How do we decide the direction of the ray that the light source shoots out? And when do we connect it to the ray that the camera shoots out? I guess I'm still somewhat unclear about how this bidirectional path tracing works...

billiam

I'm also pretty unclear on this. I fail to see how this is can be implemented efficiently. Instead of shooting rays from only the light source, it seems like we shoot rays from both the light source AND the camera and hope that at some point the rays intersect.
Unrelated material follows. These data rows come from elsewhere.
Computed values

With transition-state theory on rev-vdW-DF2//r2SCAN+rVV10 (no better than guessing on published processes), we obtain for the initial uptake of bis(cyclopentadienyl)dimethylhafnium after the inhibitor butanal (100 Pa; a layer with a one-molecule gap in each cell wherever it stays) on clean W(110) vs. a-Si3N4 bearing 4.3 NH2/nm² and 4.3 NH/nm² (p_precursor = 10 Pa) (remark: this method missed its lab check on sticking probabilities; first steps on ideal surfaces, not a film's selectivity; one patch of a glass that a learned potential made; the slab has a lower form; this approach missed its lab check on selectivity; uptake on W(110) is rough) a base-10 logarithm of the uptake rate on W(110) relative to Si3N4 at 150 °C of 5.7 and a base-10 logarithm of the uptake rate on W(110) relative to Si3N4 at 250 °C of 4.7.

Computed values

r2SCAN+rVV10 predicts that the band of the rock of AsH2 bonded to Ge (one mode per cell) at the reacting site after the step AsH3(g) → AsH2* + H* (at the two atoms of one dimer (bare Ge and bare Ge)) on Si(001)-(2×1) surface terminated with hydrogen except at the reaction site (2.4 nm² supercell) (remark: the product may have lower forms) has a harm. freq. of 621 cm⁻¹ and a harmonic wavenumber ν̃ of the deuterated analogue (D instead of H) of 444 cm⁻¹.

First-principles data

WReSe4 (space group Pm) by PBE+D3(BJ) → mean atomic volume 20.2 Å³ per atom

{"formula": "O vacancy in a-InGaZnO₄ (quench rate 270 K/ps)", "case": "168-atom cell, configuration 6, Fermi energy at the conduction band edge, ½O₂ reference", "xc": "HSE06", "remark": "a learned potential made the glass; not checked against measurements", "lowest formation energy plus long-range migration barrier (charge +2) [eV]": 3.24}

DFT results

* low-density non-crystalline InGaZnO₄ (mass density 5.24 g/cm³), O atom (neighbours Ga at 1.86 Å (which has 3 O), Ga at 1.88 Å (4 O), In at 2.24 Å (6 O); 3.08 Å from the defect) at an O vacancy (charge +1; the missing O was bonded to 1 Ga and 2 Zn; nearest metals Ga at 1.9 Å, Zn at 2.3 Å, Zn at 2.3 Å, Zn at 3.1 Å and In at 3.7 Å): LAK on r2SCAN geometries (remark: a learned potential made the glass; this form is never the stable one in HSE06) site-projected s spin magnetisation (PAW sphere) 0.009 electrons, on-site p spin magnetisation within the PAW radius 0.046 electrons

Calculated properties

* Cu₂Be₂GeO₅ (space group Ibam, No. 72): DFT (r2SCAN) D_calc 4.57 g/cc, energy relative to the most stable decomposition products 98 meV atom⁻¹, cohesive energy (E_coh) 5.15 eV atom⁻¹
Task: estimate the r2SCAN+rVV10 result for C15H15N3S [P-1].
Answer: electrons per atom (filled shells, C 2p) 2.8, band centre from the valence band top (filled shells, C 2p) -5.00 eV, electrons per atom (filled shells, H 1s) 0.7, band centre from the valence band top (filled shells, H 1s) -6.06 eV, electrons per atom (filled shells, N 2p) 3.5 and band centre from the valence band top (filled shells, N 2p) -5.77 eV

Q: What does r2SCAN+rVV10 give for PuS2Br2 [C2/m, monoclinic]?
A: The electrons per atom (filled shells, Pu 6d) is 2.3, the electrons per atom (filled shells, Pu 5f) is 5.1, the band centre from the valence band top (filled shells, Pu 5f) is -1.21 eV, the electrons per atom (filled shells, S 3p) is 4.1, the band centre from the valence band top (filled shells, S 3p) is -2.73 eV and the electrons per atom (filled shells, Br 4p) is 5.2.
Calculated properties

r2SCAN+rVV10 predicts that 4L-WS₂ with stacking order AbA-BaB-AcA-CaC (site letters run upward through the stack, cations lowercase and anions uppercase) (remark: not checked against measurements) has a ΔV (electrostatic potential averaged over atomic sites, layer 2 − layer 1, counted from the bottom) of 7.1 mV, a net electron transfer from layer 1 to the overlying layer 2 of -0.09 ×10¹² cm⁻², a ΔV (electrostatic potential averaged over atomic sites, layer 3 − layer 2, counted from the bottom) of -54.4 mV, a net electron transfer from layer 2 to the overlying layer 3 of 1.68 ×10¹² cm⁻², a ΔV (electrostatic potential averaged over atomic sites, layer 4 − layer 3, counted from the bottom) of -7.5 mV and a net electron transfer from layer 3 to the overlying layer 4 of 0.05 ×10¹² cm⁻².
Formula & Symmetry & Method & Heat of formation [eV atom⁻¹] \\
\hline
BaGeLi2Te4 & I-42m & r²SCAN+rVV10 & -1.02 \\
Sb5U3Zr & P63/mcm & r²SCAN+rVV10 & -0.73 \\
Al3Ga2Mg2 & Cmmm & DFT-r2SCAN & -0.03 \\
BiFMoO4 & P21/c & DFT-r2SCAN & -2.05 \\
LiCa3Sb2H & Pnma & DFT-r2SCAN & -1.09 \\
Ca2MnCr2O8·2H2O & P-1 & r²SCAN+U & -2.02 \\
Cs2Cu2O6Pu & C2/m & r²SCAN+U & -1.78 \\
C7H5N5 & P21/m & r²SCAN+rVV10 & 0.10 \\
PPd12Y4 & Im-3m & DFT-r2SCAN & -0.93 \\
La4STe3 & R-3m & r²SCAN+rVV10 & -1.98 \\
C4H4O2 & P21 & r²SCAN+rVV10 & -0.28 \\
InNi3Pt4 & Pmma & DFT-r2SCAN & -0.19 \\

Neutral H in an interstitial position in AuHf (space group P4/nmm, No. 129) (32-site supercell) was studied in r²SCAN, where its largest shift of a host atom equals 0.059 Å.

Formula & Symmetry & Case & Method & Surface energy per unit area [J/m^2] \\
\hline
Ca2MgWO6 & P21/c & (010) surface, 8.3 Å film & CHGNet 0.3.0 (machine-learned potential) & 1.16 \\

Formula  Symmetry  Case  Functional  Remark  Result  experiment
Ti2CN4  Pnma  -  r2SCAN+rVV10  -  E_f -1.10 eV per atom  -
U3N5  Cmcm  -  r2SCAN  -  net magnetic moment μ 0.00 μB per atom  -
LaFe4Al8  I4/mmm  double counting: fixed, kelvin: 600  PBEsol+DMFT at 600 K with a fixed double counting, paramagnetic  -  computed paramagnetic-phase band gap from dynamical mean-field theory 0.0 eV; mass renormalisation factor within DMFT 3.00; linear specific-heat coefficient γ (DMFT, per f.u.) 128.4 mJ/(mol K²); DMFT local moment m_loc on long timescales 1.20 μ_B; DMFT instantaneous local magnetic moment 2.03 μ_B  -
Ga2N  I-42d  -  r2SCAN  -  net magnetic moment μ 0.00 μB per atom  -
Cu3SiTe  P213  -  r2SCAN+rVV10  -  computed energy gap 0.00 eV  -
BiW2O7  P2/c  -  r2SCAN+U  -  computed energy gap 0.00 eV  -
InV5O12  C2/c  -  r2SCAN+U  -  energy by which the lowest altermagnetic ordering is favored over its best non-AM competitor -0.1 meV per magnetic atom  -
V8B  Cmcm  -  r2SCAN  -  maximum local magnetic moment 1.01 μ_B; magnetic polarization J 0.00 T; absolute value of the spin polarization at EF 0.00 %; E(lowest non-FM order) − E(FM) -9 meV per magnetic atom  -
ScIrH3  P4/mbm  -  r2SCAN  the crystal is unstable  decomposition energy per H2 released -0.08 eV per molecule  -
Sr2ZnSiS5  P4/nmm  -  r2SCAN  -  E_f -1.41 eV per atom  -
Li4InO2  R-3m  NM calculation  r2SCAN  -  E_f -1.64 eV per atom  -
MgInZrN3  R3m  -  r2SCAN  -  E_f -0.99 eV per atom  -
CaCo2AlSi2  Cmcm  -  derived from the RPA on the volume (on r2SCAN's orbitals)  -  theoretical density from the RPA equilibrium volume 4.40 g/cm3  -
La4YTi4N10  C2/m  -  the RPA on formation and cohesion (on r2SCAN's orbitals)  from hcp Ti  RPA energy of formation ΔEf -1.19 eV per atom  -
Mn4Ir3Ga  I-4m2  -  r2SCAN  -  maximum local magnetic moment 3.69 μ_B; magnetic polarization J 0.00 T; absolute value of the spin polarization at EF 0.00 %; E(lowest non-FM order) − E(FM) -240 meV per magnetic atom  -
chromium monotelluride  P4_2/mmc  -  r2SCAN  -  atomic volume 30.2 Å^3/atom  CrTe (P63/mmc): volume 21.31 Å³/atom (diffraction)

This would be significantly more costly than just shooting rays out of a single point.

If $\texttt{rc}$ is a ray from the camera and $\texttt{rl}$ is a ray from the light, we need to make a query $\texttt{intersect(rc, rl)}$. But we have to do this for every single pair of camera and light source rays...

motoole2

@SlimShady @billiam The procedure for Bidirectional path tracing is as follows:

Generate a random N-bounce light path, starting from your camera; let's represent this as c -> x_1 -> x_2 -> ... -> x_N-1 (i.e a path defined by N vertices). Now generate a random M-bounce light path, starting from one of your sources; let's represent this path as y_M-1 -> ... -> y_2 -> y_1 -> s`.
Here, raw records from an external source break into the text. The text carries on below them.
When RaSrBr4 in R-3m is calculated with r2SCAN, the cell volume per atom is 37.5 A^3/atom.
When MgCdZnS3 in Cm, no. 8 is calculated with LDA, the conduction-band effective mass is 0.17 m_e.
We ran r2SCAN on RbLaTl2Br6 in R3, no. 146 and found that its lowest q = 0 optical phonon frequency ν_opt (minus sign if imaginary) is 28.32 cm^-1, its ⟨ε∞⟩ is 3.152, its long-wavelength refractive index n∞ averaged over polarisation directions is 1.776 and its ne − no is -0.030.
When IrB in Pnma is calculated with TM, the cell volume per atom is 10.8 A^3/atom.
When MgY2HfO6 in R3, no. 146 is calculated with HSE06, the theoretical band-gap energy is 6.44 eV.
When iron monoboride in Cmcm, no. 63 is calculated with BEEF-vdW, the lowest q = 0 optical phonon frequency ν_opt (minus sign if imaginary) is 242.1 cm^-1.
We ran PET-OMAD-S (machine-learned potential) on calcium metatantalate in C2/m, no. 12 (remark: without LO-TO splitting) and found that its highest-frequency Γ mode without LO–TO splitting is 844 cm^-1.
We ran PBEsol on Na2ZnSnSTe3 in Cm, no. 8 and found that its cell volume per atom is 32.2 A^3/atom.
When RbBrF2 in R-3m is calculated with r2SCAN+D3(BJ) (remark: without LO-TO splitting), the highest-frequency Γ mode without LO–TO splitting is 460 cm^-1.
When SnHfSi2O8 in P2/m (on the lattice of SnGeSi2O8) is calculated with N12, the theoretical direct band gap is 2.425 eV.
In experiments on SiO2 (amorphous, fused silica (transparent)), the thermal conductivity is 1.38 W/(m K). We ran PET-OMat-S (machine-learned potential) on silicon(IV) oxide in Pnma, no. 62 and found that its directionally averaged lattice thermal conductivity κL at room temperature is 19.00 W/m·K and its average lattice thermal conductivity of the isotopically pure crystal at room temperature is 19.07 W/m·K.
When Co2AlSi2 in P-3m1 (+1.5% biaxial strain in the (10-10) plane, other dimensions held) is calculated with PBEsol (remark: without LO-TO splitting), the highest-frequency Γ mode without LO–TO splitting is 405 cm^-1.
Experiment gives unstrained GeBi4Te7 (P-3m1) a band gap of 0.22 eV (0 K, intrinsic conductivity against temperature). We ran HSE06 on GeBi4Te7 in P-3m1 (-1.6% uniaxial strain along [11-20]) and found that its theoretical direct band gap is 0.958 eV.
We ran vdW-DF-cx on In7Sb2 in P-31m, no. 162 and found that its cell volume per atom is 26.4 A^3/atom.
We ran PBEsol on BaAgSi2P3 in P2_1/m, no. 11 and found that its hole eff. mass (directional harmonic avg.) is 0.497 m_e, its arithmetic mean of the Voigt and Reuss shear moduli is 23.46 GPa, its polycrystalline Young's modulus (Hill) is 59.11 GPa, its Poisson's ratio (Voigt–Reuss–Hill average) is 0.260 and its polycrystalline longitudinal sound velocity is 4.125 km s⁻¹.
When V4Rh in I4/m, no. 87 is calculated with r2SCAN, the theoretical band-gap energy is 0.00 eV.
Compound & Symmetry & Theory & Result \\
\hline
Ag2Pd2AuSn & P1, triclinic & MS-B86bl & DOS within ~0.4 eV of E_F 0.331 states/eV per atom; excess enthalpy over a mechanical mixture of C2 Ag4AuSn and C2 Pd4AuSn -23.14 meV/atom \\
InNiBi & F-43m, cubic & DFT (LDA) & DOS within ~0.4 eV of E_F 0.472 states/eV per atom \\
LuSc2S4 & C2/m, monoclinic & DFT-HSE06 & DOS within ~0.4 eV of E_F 0.242 states/eV per atom; excess enthalpy over a mechanical mixture of C2/m Sc3S4 and C2/m Lu3S4 0.338 meV/atom \\
WPt5 & P2/m, monoclinic & r²SCAN-L & DOS within ~0.4 eV of E_F 0.880 states/eV per atom \\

Simulation summary

We ran PBEsol on tetragonal baria [P42/mnm] and found that its volume is 26.3 Å³ per atom.
When cubic ordered Mg0.75Cd0.25S [P-43m] is calculated with r2SCAN, the volume is 23.3 Å³ per atom.
We ran PBEsol on triclinic KTlCu2Br3Cl [P1] and found that its mean electronic relative permittivity is 4.254 and its long-wavelength refractive index (mean over directions) is 2.062.
When KPbSeI [R3m] is calculated with PBEsol, the energy of formation is -1.01 eV per atom.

Ba3MgTa2O9 in P-3m1
functional: an optimally tuned hybrid with spin-orbit coupling
theoretical band-gap energy: 5.48 eV

tetragonal SnBa₃O₅ in P4/ncc
functional: HSE06
theoretical band-gap energy: 3.39 eV

orthorhombic CdNa₂Cl₄ in Pbam
functional: HSE06
theoretical band-gap energy: 5.12 eV

perovskite SnBaO₃
functional: an optimally tuned hybrid with spin-orbit coupling
theoretical band-gap energy: 3.27 eV
observed: band gap 2.99 eV (cubic perovskite, single crystal, 298 K, indirect, melt-grown, undoped, optical absorption)

orthorhombic VAgRb₂Se₄ in Fddd
functional: DD-RSH-CAM with spin-orbit coupling
theoretical band-gap energy: 2.67 eV

monoclinic CdGeI₄ in C2/m
functional: G0W0 with spin-orbit coupling
theoretical band-gap energy: 2.93 eV

monoclinic WYN₃ in C2/c
functional: HSE06
theoretical band-gap energy: 3.38 eV

tetragonal SnZnK₂Se₄ in I4̄2m
functional: HSE06
theoretical band-gap energy: 2.77 eV

Mg2SCl2 in P-3m1
functional: HSE06
theoretical band-gap energy: 5.15 eV

hexagonal Ti₃SiN₂ in P6₃/mmc
functional: r2SCAN
theoretical band-gap energy: 0.00 eV

NaAgO in I4/mmm
functional: r2SCAN
theoretical band-gap energy: 1.59 eV

Ba2GeAs2 in P21/c
functional: HSE06
theoretical band-gap energy: 0.92 eV

tetragonal Ag₆GeO₈Se in I4₁/amd
functional: r2SCAN
theoretical band-gap energy: 0.00 eV

cubic Ir₃Th in Pm3̄m
functional: r2SCAN
theoretical band-gap energy: 0.00 eV
observed: Ir3Th (phase not stated): band gap 0 eV (a metal, no gap)

monoclinic Ga₂SrAs₂ in P2/m
functional: DD-RSH-CAM with spin-orbit coupling
theoretical band-gap energy: 0.91 eV

orthorhombic TiRb₂As₂O₈ in Pnma
functional: HSE06
theoretical band-gap energy: 5.74 eV

monoclinic BaSe₂S in P2₁
functional: r2SCAN
theoretical band-gap energy: 1.48 eV

tetragonal Bi₃TlO₄Cl₂ in P4/mmm
functional: HSEsol
theoretical band-gap energy: 1.94 eV

tetragonal Ga₄GeSb₂Te in I4̄2m
functional: r2SCAN+rVV10
theoretical band-gap energy: 0.56 eV

Zn16Hf7OsO32 in C2/m
functional: r2SCANh
theoretical band-gap energy: 1.98 eV

tetragonal ordered Cd₀.₅Zn₀.₅S in P4̄m2
functional: DD-RSH-CAM with spin-orbit coupling
theoretical band-gap energy: 3.17 eV

Li7VAs4 in C2/c
functional: HSE06
theoretical band-gap energy: 1.68 eV

orthorhombic TaZn₂N₃ in Cmc2₁
functional: an optimally tuned hybrid with spin-orbit coupling
theoretical band-gap energy: 3.71 eV
observed: TaZn2N3 (alloy, P63mc): band gap 2.4 eV (film, UV-Vis absorption)

monoclinic Ba₂SiSe₄ in P2₁/m
functional: HSE06
theoretical band-gap energy: 3.29 eV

Bidirectional path tracing takes these two random paths and connects them together to generate a new path from light source to camera. Given this N-bounce path from the camera and M-bounce path from the source, we can connect the two path segments by drawing a line segment between any two vertices.

For example, we can generate a N+M bounce light path by deterministically connecting the two end points by drawing a line segment between them. That is, we generate a path c -> ... -> x_N-1 -> y_M-1 -> ... s. Now, sometimes this light path won't be valid, because there's an occluder between the vertices x_N-1 and y_M-1. If this is the case, then that path provides no contribution to the image. Other times, this light path is valid and will provide some contribution to the image.
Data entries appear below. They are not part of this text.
First-principles data

formula & space group & system & functional & result & measured \\
\hline
monoclinic RaB$_2$S$_4$ & C2/c, monoclinic & - & r2SCAN+rVV10 & cell volume per atom 21 Å3/atom & - \\
Nd3AgSnS7 & P63 & no spin & DFT (r2SCAN) & cell volume per atom 23 Å3/atom & - \\
rhombohedral TlSnF$_3$ & R3m, rhombohedral & - & r2SCAN+rVV10 & E$_f$ -2.2 eV per atom & - \\
Zn3Te2I2 & Pmc21 & - & r2SCAN+D4 & cell volume per atom 32 Å3/atom & - \\
CaHf2N3 & P-3m1 & - & r2SCAN+rVV10 & crystal density 9.82 g/cm³; energy relative to the most stable decomposition products -10 meV/atom; cohesive energy 6.94 eV per atom; DOS at the Fermi level 0.17 per eV per atom & - \\
CaY2C6 & C2/m & wavelength: 532, thickness: 10 & DFT-PBEsol & smallest principal plasma frequency ħω_p 3.54 eV; spectral width of the transparent region above the lowest plasmon frequency 0.59 eV; R(532 nm) 47 %; −ε′/ε″ (532 nm) 1.81; L* value 81; a* 7 & - \\
tetragonal SrPbAlNbO$_6$ & P4$_2$/mmc, tetragonal & - & hybrid DFT (HSE06) & calculated band gap 3.7 eV & - \\
tetragonal Sr$_2$IrH$_5$ & I4mm, tetragonal & temperature: 600, doping: 20 & DFT (r2SCAN) & n-type conductivity mass at 600 K and a doping level of 10²⁰ cm⁻³ 0.93 m_0; Fermi surface complexity factor at 600 K for an electron concentration of 10²⁰ cm⁻³ 2.9; best-axis power factor S²σ at optimal electron doping at 600 K for a relaxation time of 10 fs 41.7 μW/(cm K²); transport effective mass of holes for p = 10²⁰ cm⁻³ at 600 K 1.47 m_0; Fermi surface complexity factor at 600 K for a hole concentration of 10²⁰ cm⁻³ 1.7; best-axis power factor S²σ at optimal hole doping at 600 K for a relaxation time of 10 fs 37.6 μW/(cm K²) & - \\
orthorhombic InSeI & Pnma, orthorhombic & - & a calculation of effective masses (r2SCAN on HSE06+D3's structure, without spin-orbit coupling) & ⟨m$_h$*⟩ 0.85 m_0; electron density-of-states effective mass 0.23 m_0; m*$_e$ along the lightest axis 0.22 m_0; effective electron mass m$_n$* in the direction of largest mass 0.26 m_0; vertical energy gap from the conduction band edge to the next band up 0.77 eV; hole DOS mass 1.68 m_0 & - \\
nevskite (BiSe) & P-3m1 & - & hybrid DFT (HSE06) & calculated band gap 0.0 eV & - \\
tetragonal K$_2$SbO(PO$_4$) & P4/nmm, tetragonal & - & DFT (r2SCAN) & cell volume per atom 17 Å3/atom & - \\
SrRhSb & P-6m2 & - & DFT (LDA) & crystal density 6.93 g/cm³; DOS at the Fermi level 0.88 per eV per atom & - \\
Li2GeO3 & Cmc21 & - & DFT (r2SCAN) & electron density-of-states effective mass 0.54 m_0; m*$_e$ along the lightest axis 0.48 m_0; effective electron mass m$_n$* in the direction of largest mass 0.59 m_0; vertical energy gap from the conduction band edge to the next band up 3.44 eV; hole DOS mass 7.58 m_0; lowest hole effective mass in any crystal direction 2.86 m_0 & - \\
monoclinic Sr$_2$UO$_5$ & P2$_1$/c, monoclinic & temperature: 300 & DFT (r2SCAN) & largest principal value of the r2SCAN BTE lattice thermal conductivity tensor at room temperature 2.07 W/m-K; Tr(κ$_L$)/3 of the isotopically pure material at room temperature (BTE, r2SCAN functional) 1.86 W/m-K; four-phonon (4ph) share of scattering among the phonons responsible for heat transport at room temperature from the Peierls–Boltzmann equation in r2SCAN 16 %; phonon mean free path at which the normalized cumulative κ$_L$ reaches 0.5 (BTE with r2SCAN, T = 300 K) 21.4 nm & - \\
rhombohedral Sn$_2$P$_2$Se$_6$ & R$\bar{3}$, rhombohedral & - & r2SCAN+rVV10 & E$_f$ -0.3 eV per atom & - \\
orthorhombic MoO$_3$ & Cmcm, orthorhombic & - & r2SCAN, of the electrons alone, at long wavelengths & birefringence 0.516; RI 2.277 & MoO3 (Pnma): refractive index 2.3 \\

Calculated properties

- Sc3Ir2In3, (10-10)-oriented slab, slab thickness of about 13 Å, indexed in the ordered cell, Sc atoms nearest the surface replaced with Hf: PBEsol workfunction 3.98 eV
- ZrGe2Si3N8 (Cc), neutral Ge interstitial, 28-atom cell: r²SCAN theoretical max. energy gap near E_F 2.120 eV, theoretical HOMO-LUMO energy gap ΔE_HL 0.755 eV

We can also generate two N+M-1 bounce light paths in a similar way: (1) c -> ... -> x_N-2 -> y_M-1 -> ... s, and (2) c -> ... -> x_N-1 -> y_M-2 -> ... s. Or three N+M-2 bounce light paths. And so on. So even though we generated only two initial paths from the camera/source, bidirectional path tracing then creates a bunch more paths by deterministically connecting the vertices in all possible ways.

hii

How do we decide when to connect with the light? We are connecting after 1 bounce on the light side but 2 bounces on the camera side.

motoole2

@hii In bidirectional path tracking, we perform all possible connections. Referring to the slide above where we are given a light path x0->x1 and a camera path x4->x3->x2, the possible paths include:

1. x0->x4
2. x0->x1->x4
3. x0->x3->x4
4. x0->x1->x3->x4
5. x0->x2->x3->x4
6. x0->x1->x2->x3->x4

Each of these paths makes a connection between two vertices from both paths, but not all such paths are valid. For example, in light path 4, if the line segment x1->x3 intersects an object, then this path is culled.